The peak torque is now available in a wider band, from 1950 to 5000rpm, compared with the previous model’s maximum torque was available between 2700 to 4600rpm range.

For the first time in a petrol engine, the turbocharging system uses variable turbine geometry technology to increase engine performance across the rev range. The results are stunning acceleration. A six-speed manual gearbox 911 Turbo will sprint to 100km/h in 3.9 seconds and hit 200km/h in 12.8 seconds. It takes 3.8 seconds to accelerate from 80 to 120km/h in fifth gear.
Porsche engineers say that as well as impropving acceleration, they’ve cut average fuel consumption to 22.1mpg.

The 911 Turbo with Tiptronic S automatic transmission does even better, dashing to 100km/h in 3.7 seconds and 200km/h in 12.2. In fourth gear it accelerates from 80-120km/h in 3.5 seconds. Its fuel consumption is lower than its predecessor’s, at 20.8mpg.
Both transmission variants have a top speed of 310km/h.

The flexibility of the 911 Turbo can be further enhanced with the optional Sport Chrono Package Turbo.

By engaging the Sport button adjacent to the gear lever, this feature enables the driver can activate a
short-term turbocharger overboost function at full throttle. It increases boost pressure in the mid-speed range by 0.2 bar for up to 10 seconds; torque rises by 60Nm to 680Nm.
In this configuration, the manual transmission 911 Turbo will accelerate from 80 to 120km/h in 3.5 seconds.
It’s the first time that the 911 Turbo has offered an overboost, and it has been made possible by the variable turbine geometry technology.
At the heart of the innovation are adjustable guide blades which direct the engine exhaust flow variably and precisely on to the turbine wheel of the exhaust turbocharger. The principle of variable turbine geometry unites the advantages of small and large exhaust turbochargers and leads to a discernable improvement in flexibility and acceleration, particularly at low speeds.
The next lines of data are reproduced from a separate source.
DFT results

Mg3Zn4S3Se4 in Imm2 by PBEsol → lattice constant a 3.987 Å, length of lattice vector b 3.987 Å, cell length c 39.57 Å, density 3.941 g cm⁻³, mean nearest-neighbour (NN) spacing 2.418 Å, d_min(Mg–first shell) 2.443 Å
Bi1 O3 Sc1 in P4mm, no. 99, at 8 GPa by PBEsol → lattice constant a 3.794 Å, cell length c 4.557 Å, density 7.644 g cm⁻³, mean nearest-neighbour (NN) spacing 2.036 Å, d_min(Sc–first shell) 1.925 Å, maximum distance from Sc to its first-shell neighbors 2.010 Å
Fe3Ni5 in Pmm2, -0.5% biaxial strain in the (001) plane by PBE → lattice constant a 2.496 Å, length of lattice vector b 7.018 Å, cell length c 5.092 Å, density 8.584 g cm⁻³, mean nearest-neighbour (NN) spacing 2.483 Å, d_min(Ni–first shell) 2.467 Å
F7 Mn2 Sr1 Tl1 in Imma, no. 74 by PBE+U → lattice constant a 7.734 Å, length of lattice vector b 8.202 Å, cell length c 11.38 Å
C3 N1 Ti4 in R-3m, no. 166, biaxially strained by -1% in the (0001) plane by PBE → lattice constant a 3.021 Å, cell length c 30.02 Å, density 5.071 g cm⁻³, mean nearest-neighbour (NN) spacing 2.130 Å, d_min(C–first shell) 2.114 Å, maximum distance from C to its first-shell neighbors 2.171 Å
Si3CGe2 in Cm, +1% biaxial strain in the (010) plane by PBEsol → lattice constant a 16.02 Å, length of lattice vector b 3.591 Å, cell length c 7.434 Å, density 3.865 g cm⁻³, mean nearest-neighbour (NN) spacing 2.119 Å, d_min(Ge–first shell) 2.275 Å
Ca2OF2 in Cmmm by r2SCAN → lattice constant a 3.549 Å, length of lattice vector b 13.36 Å, cell length c 3.030 Å, density 3.102 g cm⁻³, mean nearest-neighbour (NN) spacing 2.303 Å, d_min(Ca–first shell) 2.210 Å
Cu1 O3 Sr2 in Immm, no. 71, uniaxial [010] strain of +0.75% by r2SCAN → lattice constant a 3.510 Å, length of lattice vector b 3.962 Å, cell length c 12.60 Å, density 5.434 g cm⁻³, mean nearest-neighbour (NN) spacing 2.138 Å, d_min(Cu–first shell) 1.942 Å; vs experiment: Cu1 O3 Sr2 (orthorhombic, linear Cu-O chains, Immm): a = 12.709, b = 3.914, c = 3.499 Å (powder X-ray diffraction, on the paper's own axes)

The 911 Turbo has four-wheel drive which now has an electronically controlled multi-disc clutch. Porsche Traction Management (PTM) ensures variable power distribution to the two driven axles. Depending on the driving conditions, the all-wheel electronics system constantly determines the optimal torque distribution to ensure the best possible traction.

That gives a high level of agility on narrow country roads, good traction in rain and snow and optimal active safety at all speeds.

brake system includes monobloc fixed-calliper disc brakes with six pistons at the front and four at the rear. The internally entilated and cross-drilled steel brake discs at front and rear are 20mm bigger 350mm. Ceramic brakes discs are an option. They’re 17kg lighter than the standard brake system, and offer high fading stability because of their consistent friction values and absolute corrosion resistance. The ceramic front brakes are 380mm, the rears 350mm.

The front end styling includes tautly drawn cooling air inlets, xenon headlights, deep-set foglights, LED indicators set into the lateral air inlets.
The Turbo’s rear bodyworks is 22mm wider than its predecessor’s. The rear wing now slopes downward slightly at the sides into the contours of the rear wheelarches. The lateral air inlets behind the
doors have also been re-drawn and, together with the new air ducts, afford a more efficient supply of cooling air to the intercoolers.
The 911 Turbo is due here in the third quarter of 2006, and will sell for around $320,000.